Minimal-norm state-feedback globally non-overshooting/ undershooting tracking control of multivariable systems

The non-overshooting/undershooting (NOUS) tracking control objective in the output response of the closed-loop system has several practical applications in “positioning” control problems. Recently, a state-feedback gain matrix based on Moore’s eigenstructure assignment technique to achieve the above control objective with a desired convergence rate in the output error from any initial condition is designed, referred to as globally monotonic tracking control, which is a convex optimization problem. From a practical viewpoint, a feedback gain matrix of a minimal norm is often required to install low-cost actuators in the overall closed-loop system. However, there is always a trade-off between the control objectives of achieving a NOUS tracking response with the desired convergence rate and a minimal norm of the feedback gain matrix.
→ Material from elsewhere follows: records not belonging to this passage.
orthorhombic lead bromide (No. 64), sheet, 2L by r²SCAN+rVV10 → ionization energy 7.19 eV
monoclinic BiSbTe3 (No. 11), sheet, 1 monolayer by HSE06@PBE → ionization energy 5.29 eV
monoclinic ordered In0.5Ga0.5AlO3 (No. 8), substitutional tin impurity at the indium site, site fraction 1/4 by DFT (PBEsol) → a-axis lattice constant 12.37 angstrom, b-axis length 3.074 angstrom, unit cell dimension c 5.911 angstrom, average distance from the impurity site to the 6 nearest atoms 2.101 angstrom, ΔV_atom/V_atom 0.935 %
trigonal NbTi2Mn3P6 (No. 162) by DFT (PBE) → density of states within about 0.4 eV of the Fermi energy 0.690 states/eV per atom, spin polarization ratio near the Fermi energy -18.98 %, maximum spin magnetic moment on a single atom 2.369 μ_B, ΔH_mix relative to MnTiP2 (P-3m1) and MnNbP2 (P-3m1) 4.962 meV per atom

First-principles data

tetragonal Bi₄Sb in I4/mmm / PBEsol / DOS within ~0.2 eV of E_F 0.653 states/eV per atom
orthorhombic Cu₃CS in Amm2 / WC / DOS within ~0.2 eV of E_F 0.529 states/eV per atom
tetragonal Sr₂MnFeO₆ in P4/mmm, +2.25% shear, axes [110] and [001] / r2SCAN+rVV10 / DOS within ~0.2 eV of E_F 0.091 states/eV per atom / near-E_F spin polarization 64.11 % / largest on-site spin moment 3.278 μ_B
NiAs-type PtSn in P63/mmc, -1.5% uniaxial strain along [0001] / r2SCAN / DOS within ~0.2 eV of E_F 0.346 states/eV per atom / average electron speed at the Fermi level 10.64 10⁵ m/s / energy relative to the unstrained structure 4.050 meV per atom / uniaxial stress (tension positive) -4.135 GPa
InSbTe3 in Amm2 / LDA (remark: doubtful) / DOS within ~0.2 eV of E_F 0.230 states/eV per atom
VPBr, nanosheet / PBE / DOS within ~0.2 eV of E_F 0.855 states/eV per atom / near-E_F spin polarization -26.48 % / largest on-site spin moment 0.227 μ_B
D03-ordered Fe₃Al / PBE / DOS within ~0.2 eV of E_F 0.888 states/eV per atom / average electron speed at the Fermi level 2.528 10⁵ m/s / near-E_F spin polarization -50.18 % / largest on-site spin moment 2.365 μ_B [expt.: ordered moment 2.14 μB (D03, for Fe, the other Fe site, not Fe1)]
V3Ga in Cmmm / PBEsol / DOS within ~0.2 eV of E_F 1.095 states/eV per atom / average electron speed at the Fermi level 3.006 10⁵ m/s
tetragonal CaMnPb₂ in I4/mmm, in the SrMnPb₂ lattice / PBEsol / DOS within ~0.2 eV of E_F 0.758 states/eV per atom / near-E_F spin polarization -15.46 % / largest on-site spin moment 3.967 μ_B
hexagonal close-packed Ni / PBEsol / DOS within ~0.2 eV of E_F 1.947 states/eV per atom / average electron speed at the Fermi level 2.212 10⁵ m/s / near-E_F spin polarization -83.20 % / largest on-site spin moment 0.639 μ_B [expt.: Ni (Fm-3m): ordered moment 0.62 μB (for Ni, neutron scattering)]
trigonal Au₂PdIn in P3m1 / LDA / DOS within ~0.2 eV of E_F 0.363 states/eV per atom
hexagonal WHfTe₄ in P6̄m2 / rev-vdW-DF2 / DOS within ~0.2 eV of E_F 0.301 states/eV per atom
L12 LaPd₃ in Pm3̄m, biaxially strained by -3% in the (001) plane / LDA (VWN) (remark: doubtful) / DOS within ~0.2 eV of E_F 0.250 states/eV per atom
Mo2GaC MAX phase in P63/mmc, -2.4% biaxial strain in the (0001) plane / LDA (VWN) / DOS within ~0.2 eV of E_F 0.562 states/eV per atom
hexagonal Zr₆CoGa₂ in P6̄2m / PBEsol / DOS within ~0.2 eV of E_F 1.134 states/eV per atom
tetragonal CsMn₂B₂ in I4/mmm / BLYP / DOS within ~0.2 eV of E_F 0.468 states/eV per atom / near-E_F spin polarization -15.33 % / largest on-site spin moment 1.994 μ_B
Mo2Ru2CN3 in P3m1 / TPSS / DOS within ~0.2 eV of E_F 0.830 states/eV per atom
WSeO₆, nanosheet / PBE / DOS within ~0.2 eV of E_F 0.255 states/eV per atom
orthorhombic ordered Nb₀.₂₅Ta₀.₇₅Si in Pmmm, at p = 5 GPa / LDA / DOS within ~0.2 eV of E_F 0.412 states/eV per atom
SnSeTe, sheet / PBE / DOS within ~0.2 eV of E_F 0.631 states/eV per atom
Zr₂SnC MAX phase / r2SCAN / DOS within ~0.2 eV of E_F 0.379 states/eV per atom
rhombohedral SrSm in R3̄m / PBE / DOS within ~0.2 eV of E_F 4.500 states/eV per atom / average electron speed at the Fermi level 0.873 10⁵ m/s / near-E_F spin polarization 80.01 % / largest on-site spin moment 5.685 μ_B
orthorhombic TaV₂MoSi₄ in Pmmm, at p = 4 GPa / PBEsol / DOS within ~0.2 eV of E_F 0.637 states/eV per atom
orthorhombic Mn₂GaSi in Pmn2₁, FM state / r2SCAN / DOS within ~0.2 eV of E_F 0.403 states/eV per atom / near-E_F spin polarization -13.60 % / largest on-site spin moment 2.981 μ_B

Besides, the latter control requirement renders the globally NOUS control optimization problem nonconvex. In this paper, a convex optimization-based iterative algorithm is developed to synthesize a minimal-norm state-feedback globally NOUS tracking controller. An upper bound on the achievable settling time in all output responses for the closed-loop eigenvalues lying in a prespecified region of the complex plane is also provided. The effectiveness of the proposed algorithm is demonstrated through a numerical example, followed by experimental validation on a multitank system.